During 2008, the authorities continued to suppress independent civil-society activism and religious worship, and to deny accountability for the 2005 Andijon massacre.

Despite this, international pressure on the Uzbek government has actually declined as a result of the partial lifting of European Union sanctions.

Under President Islam Karimov, HRW says the lack of rule of law is a fundamental, structural problem. The judiciary lacks independence and a "deeply entrenched culture of impunity for abuses persists."

The report says local media outlets are not free and the government refuses to accredit foreign journalists, while also blocking access to many websites offering independent information on Uzbekistan and on topics deemed sensitive by the government.

It also says forced child labor in the country's cotton fields remains a key rights concern.

The HRW report takes Russia to task for using cluster bombs in areas populated by civilians during its August 2008 war with Georgia, and for failing to protect civilians in areas under its effective control. The report says its investigators found evidence that members of the South Ossetian militia and armed criminal gangs looted and burned homes, and killed, raped, beat, and threatened civilians in these areas.

Inside Russia, HRW says, the government of President Dmitry Medvedev and Prime Minister Vladimir Putin has continued to tighten control over civil society through selective implementation of the law on NGOs, restriction and censure of protected expression and the media, and harassment of activists and human rights defenders.

In Belarus, sometimes called "the last dictatorship in Europe," HRW says authorities continue to use the criminal justice system to control civil society, political opposition, and the media.

The report says in 2008, as in previous years, several opposition activists and journalists were arrested and jailed for participating in unsanctioned protests. Violence was used against some activists and journalists during demonstrations.

HRW notes that Belarus released its last remaining political prisoners in 2008, but at least 10 activists continue to serve "restricted freedom" sentences that permit them only to be at home or at work.

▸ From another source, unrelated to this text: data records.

Output of a DFT surrogate for real and hypothetical materials:

formula  symmetry  system  method  remark  result
Na$_3$Sn$_2$ClH$_6$  No. 167  -  ML-r2SCAN  -  bulk modulus 15.7 GPa
LaRh$_2$O$_5$  No. 62  -  ML-HSE06  -  predicted band gap 0.16 eV
Ru(10$\bar{1}$1)–monolayer GeS interface  -  -  ML-r2SCAN+rVV10  -  unrelaxed work of separation 3.54 J/m²
Hf6Fe5Sb2P3  P-1  -  ML-r2SCAN  -  energy of formation -0.65 eV/atom
YLa$_{31}$Te$_{32}$S$_{16}$  No. 8  -  ML-HSEsol  -  predicted band gap 1.64 eV
(100) KAlSiO$_4$ surface  No. 82  -  ML-r2SCAN  -  surface energy 1.26 J/m2
Pm-3m PrMg(110) on Fm-3m PbS(110), fit 2  -  -  ML-r2SCAN+rVV10  this method failed a lab check  work of separation 1.92 J/m²
InSb7Te12  C2/m  (112) surface  ML-r2SCAN+rVV10  -  ionization energy 4.87 eV
(103) YGdIn$_2$ surface  No. 139  -  ML-r2SCAN  -  surface energy 1.01 J/m2
(11$\bar{2}$) Y$_2$CdO$_4$ surface  No. 12  -  ML-r2SCAN  -  ionization energy 5.66 eV
amorphous Hf$_{0.55}$Si$_{0.34}$Al$_{0.11}$O$_x$N$_y$ (N/(N+O) = 0.46)  -  -  ML-r2SCAN with HSE06's shift  a learned potential made the glass; this method failed a lab check  predicted Tauc gap 3.81 eV
LaNbN2  P3m1  -  ML-r2SCAN  -  bulk modulus 199 GPa
K$_2$BaB$_3$CN$_2$  No. 5  -  ML-r2SCAN+rVV10  -  predicted band gap 0.00 eV
ZrMo$_2$(110)/hexagonal CdSe(11$\bar{2}$0) interface  -  -  ML-r2SCAN+rVV10 with HSE06 band edges  this method failed a lab check  electron barrier -0.23 eV
Zr$_3$O$_3$N$_2$  No. 8  substitutional F impurity at the O site  ML-HSE06  further charges may be stable  transition level above valence band (+1/0) 3.78 eV
NaMgFeF$_5$  No. 15  -  ML-HSE06  -  predicted band gap 3.96 eV
CuAlCl$_4$  No. 112  H at an interstitial site  ML-DD-RSH-CAM  further charges may be stable  transition level above valence band (0/-1) 4.31 eV
a-Ta$_{0.8}$Si$_{0.2}$O$_{1.46}$N$_{0.63}$/4H-SiC interface  -  -  ML-r2SCAN with hybrid band edges  a learned potential made the glass; this method failed a lab check  electron barrier -0.02 eV
Li2Zn4O5  P-43m  -  ML-HSE06  -  predicted band gap 3.04 eV
Cs$_4$Cu$_3$AgSe$_6$S$_2$  No. 225  -  ML-r2SCAN+rVV10  -  mean electron mass 0.60 m_e
LaSc$_{15}$Ta$_{16}$O$_{64}$  No. 5  neutral La vacancy defect, La-rich  ML-r2SCAN  -  defect formation energy 14.04 eV
MgSc2S4  Imma  -  ML-r2SCAN+rVV10  -  hole mass 0.89 m_e
amorphous Hf$_{0.57}$Zr$_{0.23}$Al$_{0.2}$O$_{1.9}$  -  -  ML-r2SCAN+rVV10  a learned potential made the glass  Young's modulus 149 GPa
Sr$_3$Yb$_2$MoO$_9$  No. 164  -  ML-r2SCAN  -  hole mass 3.6 m_e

Armenia experienced one of its most serious civil and political rights crises since independence when security forces used excessive force in March 2008 against opposition demonstrators protesting the results of the February presidential election, according to the HRW report.

Testimony from local human rights defenders includes reports of torture and ill-treatment in custody. And journalists, particularly those critical of the government, continue to face politically-motivated charges.